“The Happy Prince” is a somber and melancholic drama about last years of Oscar Wilde, a famous Irish poet and playwright who was fallen to the bottom of misery and destitution just because of his love. While it is not that pleasant to watch him slowly lurching down to the end of his ruined life, the movie works as an elegiac tale of loss and despair, and I admire its several poetic moments although I observed its story and characters from the distance.
In the beginning, the movie gives us a little piece of background knowledge on how Wilde’s life was ruined by a scandalous legal trouble in 1895. Around that time, Wilde, played here in this film by director/writer Rupert Everett, was in a romantic relationship with Lord Alfred “Bosie” Douglas (Colin Morgan), and Lord Douglas’ father, the Marquess of Queensberry, was certainly not so amused by what was going on between his son and Wilde. When the Marquess of Queenbeery accused Wilde of sodomy in public, Wilde had him prosecuted for criminal libel, but that only led to the humiliating public exposure of Wilde’s homosexuality, and he was subsequently arrested and then sentenced to two years of hard labour.
After released in 1897, Wilde left for France, and the opening part of the movie shows us how desperate his situation becomes a few years later. His health condition has been quite bad, but he frequently drinks while often depending on the kindness of strangers including a British lady who happens to recognize him and then gives him some money. While he gladly accepts it from her, their brief encounter only reminds him of what is gone forever from his life, and that leads him to more bitterness and, yes, more drink.
The movie subsequently flashes backward to when his situation was relatively better. While many of Wilde’s friends and colleagues abandoned him after the scandal, Robbie Ross (Edwin Thomas), his literary executor who was once his lover, and Reggie Turner (Colin Firth), an author who was a very close friend of Wilde, have tried as much as they can for their ruined friend, and they provide Wilde a place to stay when he arrives in France as Sebastian Melmoth, an alias derived from Saint Sebastian and “Melmoth the Wanderer”, a gothic novel incidentally written by Wilde’s great uncle Charles Maturin,
As days go by, it seems Wilde may be able to restore his life to some degree while also continuing his writing career. Although still feeling quite hurt about his ‘gross indecency’, his affluent wife Constance (Emily Watson) provides him some weekly allowance while also hoping for his repentant return, and Wilde is willing to do that for reuniting with his two young sons, for whom he used to tell fairy stories including that famous one about a swallow and the statue of a prince.
However, Wilde soon comes to change his mind when Lord Douglas comes to see Wilde again. As one his loyal friends, Ross sincerely warns to his dear friend that Lord Douglas will bring nothing but trouble as before, but Wilde is adamant about meeting Lord Douglas again because, well, he is still helplessly in love with Lord Douglas despite what happened because of their romantic relationship. While looking handsome as required, Colin Morgan brings considerable sexual charge into his scenes, and we can understand why Wilde still yearns for Lord Douglas even though it is apparent that his lover is your average narcistic prick who usually cares about himself above all things.

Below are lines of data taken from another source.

Machine-learning estimates, not calculations

At the ML-estimated r2SCAN+rVV10 level, Fm-3m Co2FeAl(110) on P21/m Bi2In4S9(100) (remark: this method failed a lab check: work of separation) shows an ideal work of separation (W_sep) of 1.3 J m-2.

At the ML-estimated r2SCAN+rVV10 level, P63/mmc Pt2Si3(0001) on P-3m1 Ho2O2Se(01-11) (remark: this method failed a lab check: work of separation) shows an ideal work of separation (W_sep) of 1.6 J m-2.

At the ML-estimated r2SCAN+rVV10 level, hexagonal La (0001)/SrCl2 (111) (remark: this method failed a lab check: work of separation) shows an ideal work of separation (W_sep) of 0.4 J m-2.

At the ML-estimated r2SCAN+rVV10 level, P42/mnm IrO2(101) on P6/mmm LaGa2(0001) shows an ideal work of separation (W_sep) of 4.2 J m-2.

At the ML-estimated r2SCAN+rVV10 level, Ca2PI (0001)/MgB4 (100) shows an ideal work of separation (W_sep) of 0.3 J m-2.

According to ML-estimated r2SCAN+rVV10, Er (0001)/HoHg (110) has an ideal work of separation (W_sep) of 2.3 J m-2.

According to ML-estimated r2SCAN+rVV10, LuRh2 (110)/TaN (10-11) [P-62m] has an ideal work of separation (W_sep) of 3.6 J m-2.

According to ML-estimated r2SCAN+rVV10, Nb3Ge (100)/Cd (0001) has an ideal work of separation (W_sep) of 2.1 J m-2.

According to ML-estimated r2SCAN+rVV10, Cs2SnCl6 (111)/Rb2SnCl6 (111) has an ideal work of separation (W_sep) of 0.3 J m-2.

According to ML-estimated r2SCAN+rVV10, CuAlS2 (110)/cubic CdSe (110) has an ideal work of separation (W_sep) of 0.4 J m-2.

According to ML-estimated r2SCAN+rVV10, CuAu (110)/BaZrO3 (100) (remark: this method failed a lab check: work of separation) has an ideal work of separation (W_sep) of 1.1 J m-2.

According to ML-estimated r2SCAN+rVV10, BaSnF6 (01-12)/CdSnAs2 (110) has an ideal work of separation (W_sep) of 0.4 J m-2.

When Lord Douglas suggests to him that they run away together to Italy, Wilde is initially reluctant, but, of course, he cannot possibly say no to his lover. As they begin to stay in some beach area of Italy, Wilde feels happy and content, and they often throw themselves into hedonistic moments including an amusing orgy scene with a bunch of local young guys.
Not so surprisingly, their fun time does not last that long as they come to run out of money. Just for regaining his affluent and comfortable lifestyle, Lord Douglas comes to leave Wilde in the end, and Wilde becomes bitterer than ever as being tumbled into more despair and misery. He eventually goes back to France, and that is the beginning of his long, miserable progression to death.
While it becomes less interesting around that narrative point, the movie is still held well together by Everett’s diligent lead performance. Although I must point out that his screenplay often trudges mainly due to its pedestrian narrative pacing which is further exacerbated by non-chronological storytelling, he did a fairly good job of establishing a nice period atmosphere to engage us, and I also appreciate how ably his performance conveys his character’s deteriorating status while never resorting to begging for pity and sympathy from us.
Everett also assembles several good performers around him. While Morgan is alternatively charming and despicable as demanded, the other supporting performers in the film including Colin Firth, Emily Watson, Edwin Thomas, and Tom Wilkinson are cast well in their respective roles, and Watson has a few juicy moments as bringing life and personality to her seemingly thankless role.
Overall, “The Happy Prince”, which was in fact Everett’s passion project for no less than 10 years, is an arthouse film driven by mood and emotion rather than plot, and I think you will enjoy it more if you have some background knowledge on Wilde’s life and career. Sure, the movie was not exactly entertaining to me, but it was an interesting experience at least, so I recommend it with some reservation.